Black America: Why not president-elect Donald J. Trump?

If you think about it, we have nothing to lose. Black America has sat on the sidelines of economic, educational, social and public policy-making hoping for change. We should take this opportunity during this period of political reconstruction and make the most out of it.

By Don Allen, M.A. Ed. – Publisher – Our Black News

So you want to return to the Motherland because of an election of a white president? The United States has already elected 43 white presidents before its first president of color, Barack Obama (#44), in 2008. Of course we’ve had sitting presidents who did not hide their affiliation with the KKK; as noted are McKinley, Wilson, Harding, Coolidge, and Truman. The only real evidence we have on Truman is that he was probably a nominal member of the KKK. With the election of Donald Trump, historically, there has never been so much misinformation, protesting, fake news and the return to seeing color and racism in the United States. Trump was not supposed to win; he was a television reality star; his rural followers are uneducated; white-women, black-women, Hispanic-Latinos and Blacks were not supposed to vote for him.

What happened?

In this post color-blind society that academics professed in their finest pieces of literature, there has been a consistent avoidance of real truths, facts and editorial one-sidedness. Let’s just call it a post-blinder-wearing society; it makes all the sense in the world. In short no, you’re not getting sent back to Africa, they don’t want any Black Americans there either.

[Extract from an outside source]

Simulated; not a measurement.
{"formula": "SrAgTeF", "space_group": "P4/nmm", "property": "vacancy", "of": {"defect": "Sr vacancy", "charge": 0}, "method": {"name": "r²SCAN supercell, relaxed in a fixed cell", "program": "dft", "known_error": "In 25 pure metals the vacancy's energy was 0.3 eV from the measured one on average and up to 1.1 eV off, and five vacancies other than O's in compounds with a gap were 0.2 to 1.1 eV too low; no alloy or metallic compound was checked, and of magnetic compounds only two oxides, whose O vacancies were 0.3 and 0.9 eV too high."}, "notes": ["It is in a supercell of 64 atoms that repeats every 12.3 Å.", "In the compound the chemical potential of Sr is at most its element's, and wherever it is lower, the vacancy costs less by as much.", "Only the neutral defect was calculated, though in a crystal with a gap a charged one may cost less.", "The values leave out spin–orbit coupling.", "The remaining notes are on the crystal's structure and ground state.", "r²SCAN puts Cu's and Ag's filled d levels too high, so such a compound's gap is typically 0.6 to 1.1 eV too narrow, and can close.", "With spin–orbit coupling a gap in r²SCAN is usually too narrow, so it needn't be nearer the real one than the gap without."], "caution": "Some of these results are doubtful; see the notes after them.", "structure": {"origin_choice": 2, "cell": {"a": 4.333, "c": 9.697}, "sites": [["Ag", "2a", 0.75, 0.25, 0], ["Sr", "2c", 0.25, 0.25, 0.3657], ["Te", "2c", 0.25, 0.25, 0.8013], ["F", "2b", 0.75, 0.25, 0.5]], "relaxed_in": "r²SCAN", "starting_structure": "a calculated one from the Materials Project"}, "values": {"formation_energy_with_its_atom_put_in_its_element_eV": 5.31, "the_same_with_no_atom_moved_eV": 6.38, "element_as": "fcc Sr (space group Fm-3m, ferromagnetic in r²SCAN, unlike the real metal; the moments lower that metal by about 8 meV per Sr atom)", "change_of_net_moment_muB": 0.0}, "ground_state": {"method": "r²SCAN", "program": "dft", "energy_above_hull_meV_per_atom": 0, "magnetic_order": "none"}, "notes_on_the_results": {"notes": ["Relaxing moves the nearest atoms: 4 F by 0.32 Å outwards.", "The crystal's gap in r²SCAN is 1.86 eV, and the vacancy leaves 2.0 empty states about 0.1 eV above the valence band.", "Many real oxides, nitrides and halides trap a hole on one or two anions beside a cation's vacancy, and a functional without exact exchange tends to spread it. So such a vacancy's empty levels may lie much deeper in the gap, and nothing here shows that it is a shallow acceptor.", "A learned potential (PET-OMat) gave DFT its first guess, and found no other low minimum by pushing the atoms around this vacancy. From the undistorted crystal, DFT reached the same energy. A further starting structure for DFT had a new bond between two of the vacancy's anions. That gave no clearly lower form."]}, "run_times": {"this_property": ["The learned potential PET-OMat, relaxations of a supercell with a vacancy (63 atoms, 1 defect position): 43 s on 16 vCPUs (AMD EPYC).", "r²SCAN relaxation in a fixed cell, 4 runs (9 k-points): from 32 s (63 atoms, 4 steps) to 83 s (63 atoms, 9 steps) on 16 vCPUs (AMD EPYC), summing to 3.2 min.", "r²SCAN single point, 7 runs (63 atoms): from 19 s (16 k-points) to 70 s (9 k-points, spin-polarised) on 16 vCPUs (AMD EPYC), summing to 5.0 min.", "r²SCAN single point, 3 runs: from 7 s (8 atoms, 72 k-points) to 52 s (63 atoms, 9 k-points) on 4 vCPUs (AMD EPYC), summing to 68 s.", "Together these used 2.5 vCPU-hours.", "Its runs, timed or not, include those on the perfect crystal, but not any shared ones behind its element's energy."]}}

For black, white, rich and poor, the United States of America has been a melting pot from people from all over the globe.  People that want to have a place to execute their own visions, ideas and businesses; the U. S. makes that happen each and every day.  But what happened in the case of Donald J. Trump? How did Trump become a part of a hysterical liberal Alt-Left and the GOP suck-ups that were exposed by Trump’s mantle of ground-ready communications and establishment unraveling? We already know that every election cycle some on the left took the votes of black people for granted surreptitiously citing there was no need to focus on Black Americans because the left had some and more; black voters were not important to the DNC. This was also a bigger challenge in the Republican Party of American. Trump exposed what turned out to be a lack of outreach, connectivity and intersectional collaborations with people of color, especially blacks.

While students on college campuses remain in one-party-classroom shock, and president elect Trump popularity grows exponentially, let’s pay close attention to what’s happening within the White-male patriarchal system of checks and balances:

  1. The Stock Market: in a story titled, “Why is the stock market so excited for President Trump?“This wasn’t supposed to happen. In the run-up to the presidential election, everyone was predicting that a victory for Donald Trump would send the stock market into a tailspin. The man is an erratic demagogue who showed no concern for deficits, zero policy knowledge, and was ready to rip up international trade agreements. Surely he’d create a market panic. Yet after some brief jitters following Trump’s win, the stock market has kept marching skyward. The first explanation is that maybe President Trump will be good for the economy after all. This story focuses on the likelihood that Trump and the GOP will cut taxes, spend big on infrastructure, run up the deficit, and cut environmental regulations, all of which will boost growth. This is surface-level plausible, until you look under the hood.
  2. White Women: The mainstream media went on a preverbal witch hunt to deem Trump “unfit, abusive to women, misogynic,” not the one white-male that white women would want in the White House. It turns out that more than half of White Women in the US voted for Trump despite all the “pussy-grabbing” and carrying on. This should send a message that White women are ready to have their white-male counterparts sitting at the top of the social, economic and now presidential food chain (with an estimated 63 percent of White men voting for Trump, it seems like both were ready to take back the mantle of control and identity)
  3. Black Women: In the Salon story, “The colorblind sisterhood fantasy: Black women voted for white women — and white women voted for themselves,” it explains what happen to black females in the 2016 election cycle. “Much of the white feminist struggle since has taken the same strategy with the same goal. For many women of color, white feminism feels less like a unified fight for the liberation of all women, and more like a campaign to ensure white women have the same status, rights and privileges as white men, and thus the corresponding power to oppress black and brown people. This election was a painful reminder, and statistical illustration, of that” (Lasha, 2016, para. 4).

Donald J. Trump’s win (#landslide), should not have been a surprise to anyone. Inside of our society is a lustful and voyeuristic need for political fantasy. If there was someone to make all of our wet dreams come true, it is Trump. So now, don’t sit around and whine for four-years, it’s time to put the Republican Party to the test. Don’t worry about the re-counts or the fake news hitting the airwaves about some massive turnover where Hillary Clinton wins; it’s all propaganda to keep the mighty media machine from running out of ideas.